__Exercise requirements__: According to the financial statement excerpt below, on what date did Electronic Cigarettes International Group carry out the reverse split of its common stock?

__Quoted passage__:
Organization and Operations

 

Electronic Cigarettes International Group, Ltd. and its consolidated subsidiaries (collectively referred to as the “Company”) have prepared the accompanying consolidated financial statements in accordance with accounting principles generally accepted in the United States of America (“U.S. GAAP”). The Company is an independent marketer and distributor of vaping products and electronic cigarettes (“E-cigarettes”) which are manufactured by third party suppliers at the direction of the Company. E-cigarettes are battery-powered products that simulate tobacco smoking through inhalation of nicotine vapor without the smoke, ash and smell, or the tar, carbon monoxide, and other chemicals found in traditional cigarettes.

 

Reverse Stock Split

 

On March 23, 2015, the Company effected a one-for-fifteen reverse split of its common stock. Accordingly, all references to the number of common shares and the price per share for transactions prior to the reverse split have been retroactively restated.

 

Revisions to 2014 Financial Statements

 

In the course of preparing the Company’s 2015 financial statements, management discovered two errors that affected the previously issued 2014 financial statements, as follows:

 

  The first reporting error relates to the $5,000 compensatory earn-out agreement entered into in connection with the acquisition of VIP as discussed in Note 4. In the previously issued financial statements for 2014, the Company capitalized this $5,000 payment as goodwill but under U.S. GAAP it should have been included in compensation expense.
 

The second reporting error relates to the issuance of a credit to a large customer of FIN. The credit was issued in June 2014 and resulted from the Company’s agreement to provide retroactive price concessions. In the previously issued financial statements for 2014, the Company failed to account for the unsettled portion of this price concession through the recognition of a liability of $2,269 as of December 31, 2014. The impact of this error on the Company’s previously reported results of operations was an understatement of net sales by $1,214 and an understatement of marketing and selling expenses by $3,483 for the net impact of $2,269.

__Dataset entries__:
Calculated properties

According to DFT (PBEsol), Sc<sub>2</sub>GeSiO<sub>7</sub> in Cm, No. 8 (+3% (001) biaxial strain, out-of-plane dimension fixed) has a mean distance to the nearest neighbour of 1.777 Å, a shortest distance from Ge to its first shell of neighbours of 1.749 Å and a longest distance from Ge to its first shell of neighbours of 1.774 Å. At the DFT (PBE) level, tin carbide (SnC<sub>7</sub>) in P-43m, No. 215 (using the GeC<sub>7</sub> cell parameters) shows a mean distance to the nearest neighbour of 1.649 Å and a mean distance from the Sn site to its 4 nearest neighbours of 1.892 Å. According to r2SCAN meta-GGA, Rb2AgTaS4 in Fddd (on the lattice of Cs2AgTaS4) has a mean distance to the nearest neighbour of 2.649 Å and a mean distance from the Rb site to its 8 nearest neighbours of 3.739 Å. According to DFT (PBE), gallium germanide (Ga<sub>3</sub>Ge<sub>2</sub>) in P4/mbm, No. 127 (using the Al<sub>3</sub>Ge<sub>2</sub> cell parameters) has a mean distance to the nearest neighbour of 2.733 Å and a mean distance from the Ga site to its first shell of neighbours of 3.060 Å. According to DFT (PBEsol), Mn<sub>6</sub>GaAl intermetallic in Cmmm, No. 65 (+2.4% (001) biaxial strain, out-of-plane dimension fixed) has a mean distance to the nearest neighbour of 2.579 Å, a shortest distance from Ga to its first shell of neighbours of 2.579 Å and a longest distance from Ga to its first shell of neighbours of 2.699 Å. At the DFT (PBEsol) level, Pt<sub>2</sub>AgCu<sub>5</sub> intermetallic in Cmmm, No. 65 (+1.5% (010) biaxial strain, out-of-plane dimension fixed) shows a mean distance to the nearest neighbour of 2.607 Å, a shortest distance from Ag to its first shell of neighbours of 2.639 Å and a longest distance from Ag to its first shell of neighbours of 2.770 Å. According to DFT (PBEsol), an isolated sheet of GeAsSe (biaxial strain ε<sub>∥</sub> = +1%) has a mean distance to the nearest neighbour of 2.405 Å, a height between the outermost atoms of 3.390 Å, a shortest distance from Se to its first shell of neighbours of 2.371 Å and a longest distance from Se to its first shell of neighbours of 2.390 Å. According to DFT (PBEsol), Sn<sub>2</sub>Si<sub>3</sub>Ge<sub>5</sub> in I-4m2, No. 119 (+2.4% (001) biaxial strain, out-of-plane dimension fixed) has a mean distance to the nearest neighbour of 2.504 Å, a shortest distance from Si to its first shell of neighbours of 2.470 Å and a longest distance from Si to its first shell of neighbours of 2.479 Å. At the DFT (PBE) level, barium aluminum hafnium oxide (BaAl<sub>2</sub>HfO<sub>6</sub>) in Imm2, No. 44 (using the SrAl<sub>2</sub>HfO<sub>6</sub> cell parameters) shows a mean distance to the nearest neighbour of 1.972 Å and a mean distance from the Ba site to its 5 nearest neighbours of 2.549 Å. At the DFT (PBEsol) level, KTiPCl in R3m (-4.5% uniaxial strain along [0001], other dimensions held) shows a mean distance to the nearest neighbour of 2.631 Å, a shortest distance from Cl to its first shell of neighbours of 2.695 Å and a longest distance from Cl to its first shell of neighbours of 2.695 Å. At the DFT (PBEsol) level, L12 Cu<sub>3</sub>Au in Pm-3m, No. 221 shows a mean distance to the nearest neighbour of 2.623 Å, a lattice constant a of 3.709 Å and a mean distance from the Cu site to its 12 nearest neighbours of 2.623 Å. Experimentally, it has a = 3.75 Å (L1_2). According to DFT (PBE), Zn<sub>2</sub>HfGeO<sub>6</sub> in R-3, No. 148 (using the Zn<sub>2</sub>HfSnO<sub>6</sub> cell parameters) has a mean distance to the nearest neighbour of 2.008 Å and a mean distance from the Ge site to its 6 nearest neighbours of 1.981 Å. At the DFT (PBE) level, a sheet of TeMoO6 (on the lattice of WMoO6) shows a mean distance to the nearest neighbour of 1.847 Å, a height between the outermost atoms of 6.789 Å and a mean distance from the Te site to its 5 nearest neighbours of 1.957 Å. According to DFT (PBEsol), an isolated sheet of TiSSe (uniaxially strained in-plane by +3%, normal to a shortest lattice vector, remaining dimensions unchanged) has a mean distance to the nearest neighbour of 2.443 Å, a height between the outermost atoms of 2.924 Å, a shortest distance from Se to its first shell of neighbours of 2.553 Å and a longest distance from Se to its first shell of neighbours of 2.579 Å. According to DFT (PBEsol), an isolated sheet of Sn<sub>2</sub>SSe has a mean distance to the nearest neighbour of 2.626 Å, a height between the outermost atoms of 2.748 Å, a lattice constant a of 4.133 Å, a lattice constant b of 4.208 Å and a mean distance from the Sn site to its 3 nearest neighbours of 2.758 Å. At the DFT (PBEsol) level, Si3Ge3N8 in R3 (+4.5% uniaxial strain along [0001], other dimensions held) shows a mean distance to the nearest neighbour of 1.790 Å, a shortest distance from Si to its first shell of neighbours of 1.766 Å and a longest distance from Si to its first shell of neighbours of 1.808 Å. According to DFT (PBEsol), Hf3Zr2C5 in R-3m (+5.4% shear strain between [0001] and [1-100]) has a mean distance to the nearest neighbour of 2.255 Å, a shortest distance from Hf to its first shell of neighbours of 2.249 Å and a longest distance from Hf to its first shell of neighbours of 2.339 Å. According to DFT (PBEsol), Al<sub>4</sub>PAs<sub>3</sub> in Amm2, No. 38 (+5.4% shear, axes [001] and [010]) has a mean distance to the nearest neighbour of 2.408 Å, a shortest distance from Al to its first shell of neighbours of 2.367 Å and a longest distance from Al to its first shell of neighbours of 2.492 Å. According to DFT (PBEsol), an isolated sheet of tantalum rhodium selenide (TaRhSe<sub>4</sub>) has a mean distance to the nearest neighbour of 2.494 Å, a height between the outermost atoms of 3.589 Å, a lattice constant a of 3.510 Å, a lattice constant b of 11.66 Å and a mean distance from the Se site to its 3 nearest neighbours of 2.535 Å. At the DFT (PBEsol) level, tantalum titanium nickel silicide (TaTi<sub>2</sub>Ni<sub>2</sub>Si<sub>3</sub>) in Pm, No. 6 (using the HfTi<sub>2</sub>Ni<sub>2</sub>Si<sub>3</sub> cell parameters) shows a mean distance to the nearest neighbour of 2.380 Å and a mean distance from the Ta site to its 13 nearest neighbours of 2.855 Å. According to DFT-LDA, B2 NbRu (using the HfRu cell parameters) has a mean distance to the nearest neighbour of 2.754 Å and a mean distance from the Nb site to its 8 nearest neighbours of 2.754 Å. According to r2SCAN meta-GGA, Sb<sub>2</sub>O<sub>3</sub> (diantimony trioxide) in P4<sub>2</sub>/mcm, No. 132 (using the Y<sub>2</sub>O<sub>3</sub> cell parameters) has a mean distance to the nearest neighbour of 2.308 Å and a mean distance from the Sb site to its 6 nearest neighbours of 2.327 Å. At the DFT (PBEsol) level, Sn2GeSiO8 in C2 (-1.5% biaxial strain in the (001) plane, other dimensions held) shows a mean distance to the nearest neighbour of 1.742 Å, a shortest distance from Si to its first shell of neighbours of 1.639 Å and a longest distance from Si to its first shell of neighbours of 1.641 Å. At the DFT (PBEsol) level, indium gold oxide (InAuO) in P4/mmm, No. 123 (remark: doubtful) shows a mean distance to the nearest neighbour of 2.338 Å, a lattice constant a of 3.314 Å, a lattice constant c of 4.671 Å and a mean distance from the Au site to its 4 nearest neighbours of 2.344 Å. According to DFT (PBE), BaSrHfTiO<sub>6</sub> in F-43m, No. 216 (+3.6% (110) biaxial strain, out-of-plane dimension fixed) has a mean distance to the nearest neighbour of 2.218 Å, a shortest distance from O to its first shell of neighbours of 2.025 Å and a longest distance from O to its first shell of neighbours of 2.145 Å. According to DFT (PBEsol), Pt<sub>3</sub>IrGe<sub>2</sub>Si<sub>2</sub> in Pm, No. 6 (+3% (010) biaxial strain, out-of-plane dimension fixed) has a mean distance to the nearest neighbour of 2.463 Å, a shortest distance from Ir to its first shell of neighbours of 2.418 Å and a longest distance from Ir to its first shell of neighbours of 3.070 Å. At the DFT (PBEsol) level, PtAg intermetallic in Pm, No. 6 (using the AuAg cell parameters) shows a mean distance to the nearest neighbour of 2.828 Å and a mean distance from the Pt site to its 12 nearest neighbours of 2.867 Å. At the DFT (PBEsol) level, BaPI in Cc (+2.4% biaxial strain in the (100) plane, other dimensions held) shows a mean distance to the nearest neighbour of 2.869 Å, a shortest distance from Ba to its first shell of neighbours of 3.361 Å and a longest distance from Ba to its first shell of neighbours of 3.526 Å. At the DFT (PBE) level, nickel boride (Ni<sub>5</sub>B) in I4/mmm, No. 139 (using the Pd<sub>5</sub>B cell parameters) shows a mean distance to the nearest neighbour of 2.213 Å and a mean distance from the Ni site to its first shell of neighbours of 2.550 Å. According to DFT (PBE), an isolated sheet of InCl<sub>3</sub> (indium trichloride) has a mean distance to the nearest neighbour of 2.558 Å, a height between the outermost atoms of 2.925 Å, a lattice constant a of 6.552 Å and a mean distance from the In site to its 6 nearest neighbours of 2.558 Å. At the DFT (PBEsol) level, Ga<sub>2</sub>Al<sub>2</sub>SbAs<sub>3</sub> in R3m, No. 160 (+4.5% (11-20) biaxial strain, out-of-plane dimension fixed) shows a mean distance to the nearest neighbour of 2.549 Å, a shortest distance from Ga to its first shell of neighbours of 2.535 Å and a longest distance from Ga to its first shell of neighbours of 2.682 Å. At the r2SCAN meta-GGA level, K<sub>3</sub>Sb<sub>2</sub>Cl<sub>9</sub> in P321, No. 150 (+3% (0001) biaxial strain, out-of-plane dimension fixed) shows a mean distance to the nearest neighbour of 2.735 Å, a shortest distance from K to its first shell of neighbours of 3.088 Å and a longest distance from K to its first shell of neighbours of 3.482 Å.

---

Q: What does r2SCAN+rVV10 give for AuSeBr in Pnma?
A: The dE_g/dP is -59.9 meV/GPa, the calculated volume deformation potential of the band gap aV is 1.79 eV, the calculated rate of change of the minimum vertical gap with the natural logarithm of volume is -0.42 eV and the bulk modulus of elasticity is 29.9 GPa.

__Task answer__: March 23, 2015.